*Task directions*: When you reach the line containing "r2SCAN predicts that LuPdAs" in the records below, start copying exactly, and stop once you have copied the line containing "r2SCAN+rVV10 predicts that CmPoCl".

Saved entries
PET-MAD-S 1.6 (machine-learned potential) gives Ti3Ta3Al2C4 (P-3m1) (+4.5% shear, axes [1-100] and [0001]) an energy relative to the unstrained cell of 12.04 meV/atom and a shear stress of 6.593 GPa. DFT (PBEsol) gives NaTlZn2F6 (Pmm2) an electron effective mass of 0.62 m_e. DFT (r2SCAN) predicts that RuO2 (P42/mnm) (-1.2% biaxial strain in the (001) plane) has a calculated band gap of 0.00 eV. When unstrained RuO2 (P42/mnm) is measured, the band gap is 0 eV (a metal, no gap). HSE03 predicts that a sheet of Sb2Te3 has an ionization potential of 5.10 eV. DFT (LDA) gives CdCl2-type nickelous chloride (-4.5% (0001) biaxial strain) a lowest optical phonon at the zone centre (negative if imaginary) of 191.4 cm⁻¹. DFT (PBEsol) gives HfSn2TiO8 (C2/m) a transverse speed of sound in a polycrystal of 3.751 km/s and an elastic Debye temperature of 547.7 K. HSE06@PBE predicts that BPS4 (I222) (+2.4% biaxial strain in the (001) plane) has a calculated smallest direct gap of 3.278 eV. Measurements on unstrained BPS4 (alloy, Ibam) find a band gap of 3.3 eV (UV-vis-NIR spectroscopy). r2SCAN+D3(BJ) gives PtSTe (R3m) (remark: doubtful) a density of states within about 0.2 eV of the Fermi level of 0.293 states/eV per atom. r2SCAN+rVV10 gives thallium(I) hexafluoroarsenate (R-3) an electron effective mass of 0.88 m_e. MACE-MPA-0 (machine-learned potential) predicts that LuInN2 (P4/mmm) has a lowest optical phonon at the zone centre (negative if imaginary) of 108.3 cm⁻¹. DFT (PBEsol) predicts that Co4HfZrSi4 (C2/m) (-1.6% (001) biaxial strain) has a lattice constant a of 10.11 Å, a lattice constant b of 3.645 Å, a lattice constant c of 7.481 Å, a density of 7.958 g/cm³, a mean distance to the nearest neighbour of 2.328 Å and a shortest distance from Hf to its first shell of neighbours of 2.836 Å. HSE06@PBE gives Sn3Si3N8 (C2) a calculated smallest direct gap of 2.763 eV. rev-vdW-DF2 predicts that CrMoO6 (P2_1/m) (-2.25% (001) biaxial strain, out-of-plane dimension fixed) has a hole mass (harmonic mean over directions) of 1.703 m_e, an energy relative to the unstrained cell of 7.835 meV/atom and a mean in-plane stress, positive in tension of -4.309 GPa. DFT (PBE) predicts that IrRh2Co9 (P-62m) (+2.25% (0001) biaxial strain) (remark: doubtful: the average over energy may be far from the value at the Fermi level itself, and can even change the other way) has a density of states within about 0.4 eV of the Fermi level of 1.172 states/eV per atom. MACE-MPA-0 (machine-learned potential) gives ZnZrF6 (Fm-3m) (on the lattice of NiZrF6) a shear modulus (Hill average) of 34.67 GPa, a Young's modulus (Hill average) of 92.85 GPa, an elastic constant C11 of 203.8 GPa, an elastic constant C12 of 42.32 GPa, an elastic constant C44 of 18.07 GPa and a Poisson's ratio (Hill average) of 0.339. hybrid DFT (HSE06) predicts that YAl2N3 (Immm) (on the lattice of YSc2N3) has a calculated smallest direct gap of 2.214 eV. DFT (r2SCAN) predicts that Pb3Si4C5Ge2 (Cm) (remark: doubtful: it includes the strain energy of another functional's geometry) has a formation energy of 0.48 eV/atom. DFT (PBEsol) predicts that NaBiZr2O6 (P4mm) has a volume of 14.2 Å³/atom. MACE-MPA-0 (machine-learned potential) gives Ba2SrZr2SnO9 (P3m1) (-1% (0001) biaxial strain) an energy relative to the unstrained cell of 2.563 meV/atom and a mean in-plane stress, positive in tension of -2.779 GPa. DFT (r2SCAN) predicts that W2Mo (Cmme) (+3.6% (001) biaxial strain) has a density of states within about 0.2 eV of the Fermi level of 0.467 states/eV per atom, an energy relative to the unstrained cell of 61.84 meV/atom and a mean in-plane stress, positive in tension of 16.26 GPa. PBEsol+D3 gives SnSiO4 (P2) (-1% strain applied along the [010] axis) a hole mass (harmonic mean over directions) of 4.667 m_e. DFT (PBEsol) predicts that Si3Ge3N8 (R3) has a volume of 10.4 Å³/atom. DFT (r2SCAN) gives an atomically thin sheet of Ga6Te3Se2S (uniaxial Δa/a_0 = +6% at fixed transverse dimensions, with a the shortest lattice vector) an energy relative to the unstrained cell of 24.04 meV/atom and a uniaxial stress, positive in tension of 3.629 N/m. hybrid DFT (HSE06) gives an atomically thin sheet of BiSbTe3 an electron affinity of 4.22 eV.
Computed values

MgLu2HfO6 [R-3] was studied in mBJ (remark: doubtful), where its hole mass (harmonic mean over directions) equals 4.445 m_e. ordered BeSe0.5S0.5 [Cmmm] was studied in r²SCAN, where its hole mass (harmonic mean over directions) equals 0.589 m_e, its highest zone-centre vibration of the computed cell equals 595.2 cm⁻¹ and its energy of mixing from BeS and BeSe in the P42/mnm structure equals 7.302 meV/atom. GaVO4 [Fd-3m] was studied in r²SCAN, where its hole mass (harmonic mean over directions) equals 1.877 m_e. GaSbO3 [R3m] was studied in mBJ (remark: doubtful), where its hole mass (harmonic mean over directions) equals 1.886 m_e. SrTeF6 [Fm-3m] was studied in r²SCAN, where its hole mass (harmonic mean over directions) equals 1.231 m_e. CaMg2PAs [P3m1] was studied in GLLB-SC, where its hole mass (harmonic mean over directions) equals 0.403 m_e. Within TPSS, CsLaLuF7 [Amm2] (remark: doubtful) is found to have a hole mass (harmonic mean over directions) of 5.867 m_e. Mg2Zn2CdO5 [Cm] was studied in r²SCAN, where its hole mass (harmonic mean over directions) equals 1.305 m_e, its highest zone-centre vibration of the computed cell equals 587.4 cm⁻¹ and its energy of mixing from Mg2Zn3O5 and Mg2Cd3O5 in the Imm2 structure equals 4.467 meV/atom. Fr2KYI6 [Fm-3m] was studied in HSE (remark: doubtful), where its hole mass (harmonic mean over directions) equals 1.260 m_e. Within TASK, RbKAuAs [Ama2] is found to have a hole mass (harmonic mean over directions) of 2.261 m_e. Na2InScSeS3 [Pm] was studied in GGA-PBEsol, where its hole mass (harmonic mean over directions) equals 0.480 m_e, its shear modulus (Hill average) equals 29.66 GPa, its Young's modulus (Hill average) equals 74.26 GPa, its Poisson's ratio (Hill average) equals 0.252 and its longitudinal speed of sound in a polycrystal equals 4.872 km/s. Within r²SCAN, K3BiF6 [R3] (remark: doubtful) is found to have a hole mass (harmonic mean over directions) of 7.018 m_e. Within SCAN, Na2Ca2SbBi [P4mm] (remark: doubtful) is found to have a hole mass (harmonic mean over directions) of 1.288 m_e. Within GGA-PBEsol, RbAlC2O6 [R-3] (remark: doubtful) is found to have a hole mass (harmonic mean over directions) of 3.898 m_e. Within BEEF-vdW, Ba2HfPdO6 [Fm-3m] (remark: doubtful) is found to have a hole mass (harmonic mean over directions) of 2.881 m_e. GaB2NP2 [P3m1] was studied in GGA-PBEsol, where its hole mass (harmonic mean over directions) equals 0.372 m_e, its shear modulus (Hill average) equals 132.5 GPa, its Young's modulus (Hill average) equals 314.3 GPa, its elastic constant C11 equals 368.8 GPa and its elastic constant C12 equals 70.25 GPa. Within r2SCAN+SOC, Hg2CuSbS4 [I-42m] is found to have a hole mass (harmonic mean over directions) of 0.875 m_e. Within r2SCAN+D3(BJ), HfZr2Se3S3 [P1] is found to have a hole mass (harmonic mean over directions) of 0.656 m_e, a highest zone-centre vibration of the computed cell of 308.9 cm⁻¹ and an energy of mixing from HfZr2Se6 and HfZr2S6 in the P-31m structure of 2.080 meV/atom. Within GGA-PBEsol, SrPbSn2O6 [R3] is found to have a hole mass (harmonic mean over directions) of 1.547 m_e, a shear modulus (Hill average) of 39.33 GPa, a Young's modulus (Hill average) of 104.8 GPa, a highest zone-centre vibration of the computed cell of 584.7 cm⁻¹, a Poisson's ratio (Hill average) of 0.332 and a longitudinal speed of sound in a polycrystal of 4.740 km/s. Within GGA-PBEsol, KLaTi2O6 [C2/m] is found to have a hole mass (harmonic mean over directions) of 1.424 m_e, a shear modulus (Hill average) of 39.84 GPa, a Young's modulus (Hill average) of 105.8 GPa, a Poisson's ratio (Hill average) of 0.327 and a longitudinal speed of sound in a polycrystal of 6.484 km/s. Within rSCAN, ordered K0.5Rb0.5GaTe2 [I422] is found to have a hole mass (harmonic mean over directions) of 0.627 m_e. BaY2S2Se2 [Cccm] was studied in GGA-PBEsol, where its hole mass (harmonic mean over directions) equals 0.968 m_e. Within TASK, MgAu2O4 [I41/a] is found to have a hole mass (harmonic mean over directions) of 0.910 m_e. ordered WS1.5Te0.25Se0.25 [Cm] was studied in r2SCAN+rVV10, where its hole mass (harmonic mean over directions) equals 0.836 m_e.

Calculated properties

r2SCAN predicts that EuRh3C (europium rhodium carbide) (#221) has a europium 5d density of states at the Fermi energy per eV per europium atom of 0.086, a europium 4f density of states at the Fermi energy per eV per europium atom of 3.63, a rhodium 4d density of states at the Fermi energy per eV per rhodium atom of 0.99 and a carbon 2p density of states at the Fermi energy per eV per carbon atom of 0.039.
r2SCAN predicts that CuPd2S4 (copper palladium sulfide) (#65) has an absorption cross section per particle volume (C_abs/V) for a small sphere immersed in water, 400 to 700 nm of 21 μm²/μm³ and an absorption cross section per particle volume (C_abs/V) for a small sphere immersed in water, 700 to 1350 nm of 3.7 μm²/μm³.
r2SCAN predicts that LuPdAs (P-62m) has a lutetium 5d density of states at the Fermi energy per eV per lutetium atom of 0.19, a lutetium 4f density of states at the Fermi energy per eV per lutetium atom of 0.001, a palladium 4d density of states at the Fermi energy per eV per palladium atom of 0.043, an arsenic 4s density of states at the Fermi energy per eV per arsenic atom of 0.006 and an arsenic 4p density of states at the Fermi energy per eV per arsenic atom of 0.051.
r2SCAN+rVV10 predicts that CmPoCl (Pnma) has an E above hull of 16 meV/atom, an atomization energy per atom of 4.48 eV/atom, a density ρ of 9.88 g/cm³, a total magnetization of 0.00 μB per formula unit and an energy of formation including the spin-orbit interaction of -1.758 eV/atom.
r2SCAN predicts that Y3Ni3Ga (Cmcm) has a number of 4d electrons per yttrium atom in filled states of 2.1, an Y 4d-band center vs. EF (occupied states) of -2.07 eV, a number of 3d electrons per nickel atom in filled states of 8.9, a Ni 3d-band center vs. EF (occupied states) of -1.96 eV, a number of 4s electrons per gallium atom in filled states of 1.2 and a Ga 4s-band center vs. EF (occupied states) of -6.96 eV.
r2SCAN+rVV10 predicts that Sr2Ni2Cu intermetallic (#166) has a lightness in the CIE L*a*b* color space of 74, a CIELAB a* of 1, a b* value of 5 and a chroma (C*ab) of 5.
r2SCAN+U predicts that CaO12P3TaTi (#161) has a mean Ca Bader volume of 13.3 Å^3, a mean Ti Bader volume of 8.1 Å^3, a mean Ta Bader volume of 10.7 Å^3, a mean P Bader volume of 2.8 Å^3 and a mean O Bader volume of 16.3 Å^3.
r2SCAN+U gives RaSrCo2O6 (Amm2) an electric field gradient Vzz at Ra of 31.1 ×10²¹ V/m², an EFG asymmetry parameter η at the Ra site of 0.28, an electric field gradient Vzz at Sr of 5.31 ×10²¹ V/m², an EFG asymmetry parameter η at the Sr site of 0.13, a modulus of the strontium nuclear quadrupole coupling e²Qq/h of 39.1 MHz and a highest Sr NQR frequency of 6.52 MHz.
r2SCAN predicts that Ba2Ru2Ga5 (P4/mmm) has an absorption cross section per particle volume (C_abs/V) for a small sphere immersed in water, 400 to 700 nm of 12 μm²/μm³ and an absorption cross section per particle volume (C_abs/V) for a small sphere immersed in water, 700 to 1350 nm of 6.1 μm²/μm³.
r2SCAN+rVV10 predicts that CuTaNbS4 (copper tantalum niobium sulfide) (#156) has an Im ε_inter at ħω = 0.5 eV of 3.9, an Im ε_inter at ħω = 0.75 eV of 0.56, an Im ε_inter at ħω = 1 eV of 6.2, an Im ε_inter at ħω = 1.25 eV of 2.5, an Im ε_inter at ħω = 1.5 eV of 0.73 and an Im ε_inter at ħω = 2 eV of 7.2.
r2SCAN gives Sc2ZrInN (scandium zirconium indium nitride) (#123) an average imaginary part of the interband relative permittivity (800–2500 nm) of 9.2.
r2SCAN predicts that Pd6Ga2Sb (palladium gallium antimonide) (#189) has an average imaginary part of the interband relative permittivity (800–2500 nm) of 27.
r2SCAN gives V6AuAl (Pm-3) a free-carrier plasma energy without interband screening of 2.10 eV, a ħω of the lowest plasmon of 17.18 eV, a plasmonic figure of merit −ε′/ε″ at 633 nm of 0.01, a solar absorptivity of the opaque material of 38 %, a visible light transmission (VLT) through a 10 nm film of 16 % and an average imaginary part of the interband relative permittivity (800–2500 nm) of 51.
r2SCAN gives SrZr2Pt2 (I4/mmm) an average net Bader charge per Sr atom of 1.33 e, an average net Bader charge per Zr atom of 1.48 e and an average net Bader charge per Pt atom of -2.14 e.
r2SCAN+rVV10 gives Cs2NaZrI6 (cesium sodium zirconium iodide) (#12) a shortest Zr–I distance of 2.91 Å, a shortest Na–I distance of 3.07 Å and a shortest Cs–I distance of 3.85 Å.
r2SCAN predicts that SrRh2F11 (strontium rhodium fluoride) (#140) has an electric field gradient Vzz at Sr of 3.04 ×10²¹ V/m², an EFG asymmetry parameter η at the Sr site of 0.30, a modulus of the strontium nuclear quadrupole coupling e²Qq/h of 22.5 MHz, a highest Sr NQR frequency of 3.72 MHz, an electric field gradient Vzz at Rh of 20.2 ×10²¹ V/m² and an EFG asymmetry parameter η at the Rh site of 0.35.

{"formula": "Ca4AgCuN2", "sg": "Amm2", "case": "(010) surface, 7.0 Å film", "xc": "PBEsol", "surface energy per unit area [J m⁻²]": 1.1}
{"formula": "In2Ga5As2Sb5", "sg": "Imm2, no. 44", "case": "neutral arsenic-on-antimony antisite defect (As_Sb) (next to 4 Ga), periodic cell with 28 atoms", "xc": "r2SCANh", "computed HOMO-LUMO energy gap ΔE_HL [eV]": 0.000}
{"formula": "Ba5In2Sn", "sg": "Fmmm, no. 69", "case": "neutral indium-on-tin antisite defect (In_Sn), 32-atom cell, chemical potentials of the pure elements", "xc": "HSE06", "remark": "doubtful: it includes the strain energy of another functional's geometry", "E_form [eV]": 0.9}
{"formula": "Co2ZrSi2", "sg": "I4/mmm, no. 139", "case": "indium at the cobalt position (In_Co), doped with 10% indium", "xc": "SCAN", "density of states within about 0.4 eV of the Fermi energy [states/eV per atom]": 0.540}
{"formula": "NaYSSe", "sg": "R3m", "case": "(11-20) surface, 6.0 Å film", "xc": "LDA", "computed bandgap energy [eV]": 1.4}
{"formula": "ZnSiO3", "sg": "Pnma, no. 62", "case": "indium at the silicon position (In_Si), doped with 25% indium", "xc": "LDA", "remark": "doubtful: the moment doesn't fit the electron count, so bands are partly filled on this k-mesh", "net spin magnetization integrated over the cell [μB]": 0.735, "maximum local spin moment [μB]": 0.112}
{"formula": "Sc2Hf2Ir3", "sg": "R-3m, no. 166", "case": "silver at the iridium position (Ag_Ir) (11-fold site), 1 out of 21", "xc": "r2SCAN", "ΔE_sub [eV]": 2.8}
{"formula": "ZnVO3(001) slab", "sg": "Pnma, no. 62", "case": "film 10.1 angstroms in thickness", "xc": "AM05", "WF [eV]": 4.3}
{"formula": "Nb4SbSe8", "sg": "F-43m", "xc": "HSE06", "density of states within about 0.4 eV of the Fermi energy [states/eV per atom]": 0.595}
{"formula": "spinel Mg2GeO4", "case": "copper at the germanium position (Cu_Ge), 1 out of 8", "xc": "r2SCAN+D3(BJ)", "computed largest energy gap near the Fermi level [eV]": 3.224, "computed HOMO-LUMO energy gap ΔE_HL [eV]": 0.696, "observed": "Mg2GeO4 (spinel, Fd-3m): optical gap 5.1 eV (film, spectroscopic ellipsometry)"}
{"formula": "Ag8Zn2Ga", "case": "slab cut parallel to the (001) plane, about 12 Å thick, orientation given in the ordered crystal's axes, with magnesium in place of the outermost silver", "xc": "LDA", "density of states within about 0.2 eV of the Fermi energy [states/eV per atom]": 0.300}
{"formula": "Au4Si(001) slab", "sg": "C2221, no. 20", "case": "film 11.7 angstroms in thickness", "xc": "PBEsol", "WF [eV]": 5.0}
{"formula": "NbFeGe(010) slab", "sg": "Pnma, no. 62", "case": "film 7.6 angstroms in thickness", "xc": "PBEsol", "WF [eV]": 4.6}
{"formula": "ZrI2Cl", "sg": "Amm2, no. 38", "xc": "r2SCAN+D3(BJ)", "V/N [A^3/atom]": 36}
{"formula": "MoRu3Si2", "sg": "P4/mmm, no. 123", "xc": "r2SCAN+rVV10", "computed bandgap energy [eV]": 0.0}
{"formula": "HfZrMoZn", "sg": "P4mm", "xc": "HSE06", "density of states within about 0.2 eV of the Fermi energy [states/eV per atom]": 0.737, "mean carrier speed at the Fermi energy [10⁵ m/s]": 4.509}
{"formula": "K3ScH5F", "sg": "P1, no. 1", "xc": "HSE06", "ρ_calc [g/cm3]": 1.704, "nearest-neighbor distance averaged over all atoms [Å]": 2.198, "lattice parameter a [Å]": 6.261, "b [Å]": 6.311, "c [Å]": 6.394, "avg. NN distance (F) [Å]": 1.985}
{"formula": "HfMnIr2", "sg": "Pmmm, no. 47", "xc": "PBEsol+DMFT", "largest long-lived d-shell local moment in the paramagnetic state [μB]": 3.723, "largest instantaneous d-shell magnetic moment [μB]": 3.862}
{"formula": "BaCaCuO3", "sg": "C2/m", "xc": "PBEsol+DMFT", "largest long-lived d-shell local moment in the paramagnetic state [μB]": 0.112, "largest instantaneous d-shell magnetic moment [μB]": 0.742, "quasiparticle mass renormalization": 1.460}
{"formula": "ordered Hf0.8Zr0.2Co(110) slab", "sg": "P4/mmm, no. 123", "case": "film 8.8 angstroms in thickness", "xc": "HISS", "computed bandgap energy [eV]": 0.0}
{"formula": "Fe5Co2Pt2Ni(110) slab", "sg": "P4mm, no. 99", "case": "film 5.7 angstroms in thickness", "xc": "HSE06", "total magnetic moment per atom [μB/atom]": 2.1}
{"formula": "monoclinic WAs2", "sg": "C2/m, no. 12", "case": "Br on the As site (6-fold site), site fraction 1/24", "xc": "r2SCAN-L", "remark": "doubtful: it includes the strain energy of another functional's geometry", "ΔE_sub [eV]": 1.9}
{"formula": "TaNbSnTe6", "sg": "Cm, no. 8", "xc": "PET-OMAD-S (machine-learned potential)", "remark": "doubtful: it includes the strain energy of another functional's geometry", "E_mix (ref. Ta2SnTe6 and Nb2SnTe6, both C2/m) [meV per atom]": 0.590}
{"formula": "MgCu5", "case": "(110) film, about 10 Å thick ({311} on the underlying cubic axes), with Au for the outermost Cu", "xc": "PBEsol", "density of states within about 0.2 eV of the Fermi energy [states/eV per atom]": 0.282}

*The completed task*:
r2SCAN predicts that LuPdAs (P-62m) has a lutetium 5d density of states at the Fermi energy per eV per lutetium atom of 0.19, a lutetium 4f density of states at the Fermi energy per eV per lutetium atom of 0.001, a palladium 4d density of states at the Fermi energy per eV per palladium atom of 0.043, an arsenic 4s density of states at the Fermi energy per eV per arsenic atom of 0.006 and an arsenic 4p density of states at the Fermi energy per eV per arsenic atom of 0.051.
r2SCAN+rVV10 predicts that CmPoCl (Pnma) has an E above hull of 16 meV/atom, an atomization energy per atom of 4.48 eV/atom, a density ρ of 9.88 g/cm³, a total magnetization of 0.00 μB per formula unit and an energy of formation including the spin-orbit interaction of -1.758 eV/atom.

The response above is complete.